WHAT THE EXERCISE ASKS.
In the data that follows, count the lines in which the word "machine" occurs, and report that figure alone.

━━━ DATA TO PROCESS ━━━

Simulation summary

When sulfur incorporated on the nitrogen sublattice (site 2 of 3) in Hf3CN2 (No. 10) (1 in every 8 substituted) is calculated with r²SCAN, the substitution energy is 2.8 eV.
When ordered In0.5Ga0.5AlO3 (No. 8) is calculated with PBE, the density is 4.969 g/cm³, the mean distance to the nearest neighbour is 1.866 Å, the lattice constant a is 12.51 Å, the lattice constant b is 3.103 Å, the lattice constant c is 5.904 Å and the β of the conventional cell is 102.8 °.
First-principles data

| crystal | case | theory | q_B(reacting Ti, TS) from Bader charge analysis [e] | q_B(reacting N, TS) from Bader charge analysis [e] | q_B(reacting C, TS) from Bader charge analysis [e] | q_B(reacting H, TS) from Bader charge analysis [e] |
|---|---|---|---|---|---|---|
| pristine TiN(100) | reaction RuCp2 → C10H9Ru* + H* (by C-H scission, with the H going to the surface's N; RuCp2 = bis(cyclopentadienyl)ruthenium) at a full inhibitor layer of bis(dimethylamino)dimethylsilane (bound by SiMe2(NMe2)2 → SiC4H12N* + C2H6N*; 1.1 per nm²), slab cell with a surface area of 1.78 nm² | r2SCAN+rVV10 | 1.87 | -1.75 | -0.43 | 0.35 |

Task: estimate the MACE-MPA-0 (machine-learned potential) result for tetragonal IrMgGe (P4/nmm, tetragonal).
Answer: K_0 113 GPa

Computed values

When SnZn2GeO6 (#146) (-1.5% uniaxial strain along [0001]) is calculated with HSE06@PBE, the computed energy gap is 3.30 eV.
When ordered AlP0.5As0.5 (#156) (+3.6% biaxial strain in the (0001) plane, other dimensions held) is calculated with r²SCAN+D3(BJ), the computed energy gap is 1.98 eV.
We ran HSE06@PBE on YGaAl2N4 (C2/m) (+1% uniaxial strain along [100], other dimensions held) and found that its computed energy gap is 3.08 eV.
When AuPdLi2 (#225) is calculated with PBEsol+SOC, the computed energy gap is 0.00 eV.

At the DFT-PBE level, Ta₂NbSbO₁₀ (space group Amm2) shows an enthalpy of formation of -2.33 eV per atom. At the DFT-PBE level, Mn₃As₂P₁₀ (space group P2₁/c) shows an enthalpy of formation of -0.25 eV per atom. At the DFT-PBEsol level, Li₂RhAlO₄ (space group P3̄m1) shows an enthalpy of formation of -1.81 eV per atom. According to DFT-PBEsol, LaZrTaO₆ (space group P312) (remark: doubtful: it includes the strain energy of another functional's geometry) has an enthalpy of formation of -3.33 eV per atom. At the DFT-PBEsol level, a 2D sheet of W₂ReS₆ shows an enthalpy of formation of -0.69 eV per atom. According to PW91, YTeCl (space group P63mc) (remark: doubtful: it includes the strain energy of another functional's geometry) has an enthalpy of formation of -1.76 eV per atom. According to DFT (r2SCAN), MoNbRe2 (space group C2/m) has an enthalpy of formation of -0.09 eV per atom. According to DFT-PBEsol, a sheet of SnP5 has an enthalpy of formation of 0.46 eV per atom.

━━━
━━━ DATA TO PROCESS ━━━

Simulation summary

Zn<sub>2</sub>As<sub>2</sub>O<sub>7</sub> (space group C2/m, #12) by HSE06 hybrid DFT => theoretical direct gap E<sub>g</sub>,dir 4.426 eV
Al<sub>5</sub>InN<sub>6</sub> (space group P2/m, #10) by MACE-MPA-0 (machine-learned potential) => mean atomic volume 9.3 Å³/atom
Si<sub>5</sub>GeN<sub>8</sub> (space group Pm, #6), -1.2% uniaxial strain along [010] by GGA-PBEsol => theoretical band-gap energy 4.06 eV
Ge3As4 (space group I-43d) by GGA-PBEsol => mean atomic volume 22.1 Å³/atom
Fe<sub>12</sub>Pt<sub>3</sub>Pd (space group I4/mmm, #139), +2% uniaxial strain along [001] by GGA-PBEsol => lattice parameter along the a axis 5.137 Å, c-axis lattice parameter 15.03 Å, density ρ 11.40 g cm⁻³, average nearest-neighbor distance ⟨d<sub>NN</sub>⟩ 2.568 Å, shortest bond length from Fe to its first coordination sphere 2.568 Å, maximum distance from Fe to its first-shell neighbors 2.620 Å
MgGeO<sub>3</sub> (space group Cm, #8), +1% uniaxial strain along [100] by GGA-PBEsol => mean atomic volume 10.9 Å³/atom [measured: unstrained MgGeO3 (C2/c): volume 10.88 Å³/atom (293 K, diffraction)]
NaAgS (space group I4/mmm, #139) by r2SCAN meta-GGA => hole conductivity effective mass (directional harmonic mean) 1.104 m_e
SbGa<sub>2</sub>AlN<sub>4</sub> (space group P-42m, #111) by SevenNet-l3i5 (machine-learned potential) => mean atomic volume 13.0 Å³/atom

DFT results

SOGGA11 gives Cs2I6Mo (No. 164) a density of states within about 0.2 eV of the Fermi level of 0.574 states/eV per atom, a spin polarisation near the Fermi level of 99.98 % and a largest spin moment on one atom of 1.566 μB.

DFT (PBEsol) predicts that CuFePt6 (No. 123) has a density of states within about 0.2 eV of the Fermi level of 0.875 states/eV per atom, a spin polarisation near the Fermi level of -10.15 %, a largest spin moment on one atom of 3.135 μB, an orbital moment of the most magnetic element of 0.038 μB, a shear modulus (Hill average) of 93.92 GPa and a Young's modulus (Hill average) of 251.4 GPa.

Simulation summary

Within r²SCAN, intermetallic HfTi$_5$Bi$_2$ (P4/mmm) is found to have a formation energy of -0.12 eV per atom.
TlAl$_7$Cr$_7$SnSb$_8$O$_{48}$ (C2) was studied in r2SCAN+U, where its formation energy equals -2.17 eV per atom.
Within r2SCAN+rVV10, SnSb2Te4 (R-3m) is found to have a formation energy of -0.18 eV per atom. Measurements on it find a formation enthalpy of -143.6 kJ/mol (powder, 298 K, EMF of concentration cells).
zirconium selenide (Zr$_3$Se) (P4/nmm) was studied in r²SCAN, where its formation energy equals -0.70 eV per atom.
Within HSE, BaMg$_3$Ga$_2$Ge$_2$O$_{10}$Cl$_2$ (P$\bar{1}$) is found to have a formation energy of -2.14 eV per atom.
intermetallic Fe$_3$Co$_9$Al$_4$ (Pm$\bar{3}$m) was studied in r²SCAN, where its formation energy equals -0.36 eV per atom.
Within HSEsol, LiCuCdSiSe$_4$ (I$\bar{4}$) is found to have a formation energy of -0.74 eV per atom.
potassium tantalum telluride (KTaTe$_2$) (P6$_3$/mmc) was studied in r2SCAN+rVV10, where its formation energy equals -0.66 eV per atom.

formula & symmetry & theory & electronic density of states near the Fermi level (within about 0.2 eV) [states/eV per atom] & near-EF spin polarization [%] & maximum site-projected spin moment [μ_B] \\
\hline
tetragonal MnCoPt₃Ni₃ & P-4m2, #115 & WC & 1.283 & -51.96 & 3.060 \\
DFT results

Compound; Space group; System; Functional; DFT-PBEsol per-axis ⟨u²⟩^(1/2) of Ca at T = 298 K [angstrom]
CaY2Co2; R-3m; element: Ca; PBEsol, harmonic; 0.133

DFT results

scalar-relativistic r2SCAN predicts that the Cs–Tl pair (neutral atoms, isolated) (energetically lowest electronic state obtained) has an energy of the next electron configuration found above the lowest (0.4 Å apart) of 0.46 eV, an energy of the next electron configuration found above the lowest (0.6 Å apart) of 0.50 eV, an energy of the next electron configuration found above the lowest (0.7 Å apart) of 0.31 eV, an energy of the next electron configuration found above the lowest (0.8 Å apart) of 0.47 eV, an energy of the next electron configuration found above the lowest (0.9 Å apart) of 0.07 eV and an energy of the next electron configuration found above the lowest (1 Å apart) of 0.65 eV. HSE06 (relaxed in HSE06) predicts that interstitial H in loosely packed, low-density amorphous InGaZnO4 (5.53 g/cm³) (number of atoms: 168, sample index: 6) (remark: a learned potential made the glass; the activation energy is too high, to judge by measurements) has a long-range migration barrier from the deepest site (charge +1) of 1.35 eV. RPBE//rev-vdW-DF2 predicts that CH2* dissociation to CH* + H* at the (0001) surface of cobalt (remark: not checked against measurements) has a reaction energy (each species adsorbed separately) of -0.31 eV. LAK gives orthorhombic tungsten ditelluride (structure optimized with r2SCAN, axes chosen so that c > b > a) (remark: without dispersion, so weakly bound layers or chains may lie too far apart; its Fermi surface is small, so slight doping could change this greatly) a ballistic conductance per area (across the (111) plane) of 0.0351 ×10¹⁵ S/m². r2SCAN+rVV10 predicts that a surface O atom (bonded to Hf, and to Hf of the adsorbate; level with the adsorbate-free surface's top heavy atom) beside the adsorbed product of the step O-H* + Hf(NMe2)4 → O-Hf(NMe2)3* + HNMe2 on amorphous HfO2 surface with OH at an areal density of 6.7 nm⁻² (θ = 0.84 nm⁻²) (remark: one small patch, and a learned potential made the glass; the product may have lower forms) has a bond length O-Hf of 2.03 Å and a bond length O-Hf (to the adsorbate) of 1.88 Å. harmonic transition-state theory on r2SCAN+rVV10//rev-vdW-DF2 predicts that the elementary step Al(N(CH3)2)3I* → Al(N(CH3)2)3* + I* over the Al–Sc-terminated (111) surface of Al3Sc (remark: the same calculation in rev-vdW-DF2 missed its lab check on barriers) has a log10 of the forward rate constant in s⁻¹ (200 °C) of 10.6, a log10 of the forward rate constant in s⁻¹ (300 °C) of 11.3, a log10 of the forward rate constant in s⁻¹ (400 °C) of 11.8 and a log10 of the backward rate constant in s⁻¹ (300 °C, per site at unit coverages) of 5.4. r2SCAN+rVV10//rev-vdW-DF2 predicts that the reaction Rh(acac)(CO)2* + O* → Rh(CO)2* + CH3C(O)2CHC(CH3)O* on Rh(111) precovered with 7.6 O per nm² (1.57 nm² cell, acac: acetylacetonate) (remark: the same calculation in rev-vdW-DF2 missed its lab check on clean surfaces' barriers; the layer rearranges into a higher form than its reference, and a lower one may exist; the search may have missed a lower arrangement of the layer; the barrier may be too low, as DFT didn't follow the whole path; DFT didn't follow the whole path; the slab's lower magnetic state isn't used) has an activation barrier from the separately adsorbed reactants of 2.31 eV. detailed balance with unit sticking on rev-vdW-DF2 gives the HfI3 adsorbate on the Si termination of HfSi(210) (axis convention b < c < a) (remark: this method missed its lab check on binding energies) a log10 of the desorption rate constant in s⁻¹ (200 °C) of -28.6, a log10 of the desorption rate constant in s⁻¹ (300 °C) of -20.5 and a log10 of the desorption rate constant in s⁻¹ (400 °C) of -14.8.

━━━

ANSWER TO THIS TASK.
3